Below are Claroni's four tips for closing the deal on the home of your dreams:
Though a home may seem perfect for the buyer now, they have to consider that they may be in it for a long time and their family structure may change. A home they are considering buying must be able to give them the flexibility they will need should they renovate or expand it and the neighborhood must also be able to warrant them making these improvements.
PLAY BY THE RULES (OF YOUR TOWN)
Make sure you understand FAR (Floor Area Ratio) regulations as well as the new “green space” regulations in Greenwich. Understanding them may be a little tricky, so if you have any thoughts of expanding or finishing unused space in the home, make sure to check with an architect.
SMART SHOPPING PAYS OFF
When shopping for mortgage rates and making a decision to establish a relationship with a bank or mortgage broker, ask questions about what accounts should be kept well-funded so the underwriter can see that there is a history in those accounts.

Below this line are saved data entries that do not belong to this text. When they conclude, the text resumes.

Relaxed crystal structures

BeSO4 (I-4), relaxed in PBE:
{"group": "I-4", "cell": {"a": 4.607, "c": 6.976}, "sites": [["S", "2a", 0, 0, 0], ["Be", "2c", 0, 0.5, 0.25], ["O", "8g", 0.1278, 0.2342, 0.12]]}

CaSO4 (P6222), relaxed in PBE:
{"group": "P6_222", "cell": {"a": 7.063, "c": 6.36}, "sites": [["Ca", "3c", 0.5, 0, 0], ["S", "3d", 0.5, 0, 0.5], ["O", "12k", 0.447, 0.136, 0.3584]]}

Be2(SO4)F2 (C2), relaxed in PBE:
{"group": "C2", "cell": {"a": 8.141, "b": 4.796, "c": 5.226, "beta": 90.46}, "sites": [["S", "2a", 0, 0.46, 0], ["Be", "4c", 0.2672, 0.2469, 0.3295], ["O", "4c", 0.1349, 0.2779, 0.0938], ["O", "4c", 0.4423, 0.1387, 0.2136], ["F", "4c", 0.2976, 0.5286, 0.4713]]}

BSO4F (Cc), relaxed in PBE:
{"group": "Cc", "cell": {"a": 5.512, "b": 7.804, "c": 8.507, "beta": 109.31}, "sites": [["S", "4a", 0.922, 0.1922, 0.15], ["B", "4a", 0.7712, 0.0583, 0.8362], ["O", "4a", 0.9648, 0.1231, -0.0064], ["O", "4a", 0.1733, 0.2885, 0.2235], ["O", "4a", 0.9477, 0.9618, 0.7646], ["O", "4a", 0.6904, 0.2873, 0.1205], ["F", "4a", 0.5799, 0.9648, 0.8596]]}

B2SO6 (I-42d), relaxed in PBE:
{"group": "I-42d", "cell": {"a": 4.329, "c": 19.887}, "sites": [["S", "4a", 0, 0, 0], ["B", "8c", 0, 0, 0.3418], ["O", "16e", 0.2493, 0.145, 0.0412], ["O", "8d", 0.632, 0.25, 0.125]]}

KLiSO4 (P63), relaxed in PBE:
{"group": "P6_3", "cell": {"a": 5.213, "c": 8.824}, "sites": [["K", "2a", 0, 0, 0], ["Li", "2b", "1/3", "2/3", 0.8135], ["S", "2b", "1/3", "2/3", 0.2027], ["O", "2b", "1/3", "2/3", 0.0332], ["O", "6c", 0.5999, 0.6573, 0.2577]]}

BeSO4 (P3121), relaxed in PBE:
{"group": "P3_121", "cell": {"a": 4.721, "c": 10.434}, "sites": [["Be", "3a", 0.4689, 0, "1/3"], ["S", "3b", 0.4697, 0, "5/6"], ["O", "6c", 0.4099, 0.2839, 0.3953], ["O", "6c", 0.413, 0.2603, 0.8849]]}

Be2(SO4)F2 (I-42d), relaxed in PBE:
{"group": "I-42d", "cell": {"a": 4.649, "c": 21.128}, "sites": [["S", "4a", 0, 0, 0], ["Be", "8c", 0, 0, 0.3321], ["O", "16e", 0.2335, 0.1244, 0.0396], ["F", "8d", 0.6094, 0.25, 0.125]]}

All buyers should be sure to have the down-payment, deposit and at least six months of mortgage payments in the accounts being looked at by the mortgage company. And a bank such as Chase, HSBC and BNY Mellon Wealth Management will act more favorably toward a buyer if the funds are at their bank.
DO YOUR HOMEWORK
Being informed about the town, community and neighborhood you are planning to buy in will help your home buying experience go well. A local Realtor is a great source of information and can point you in the right direction. Make sure to ask him or her whatever questions come to mind and don’t be afraid that he or she may think it’s an uninformed question - it may turn out to be the most important question of all.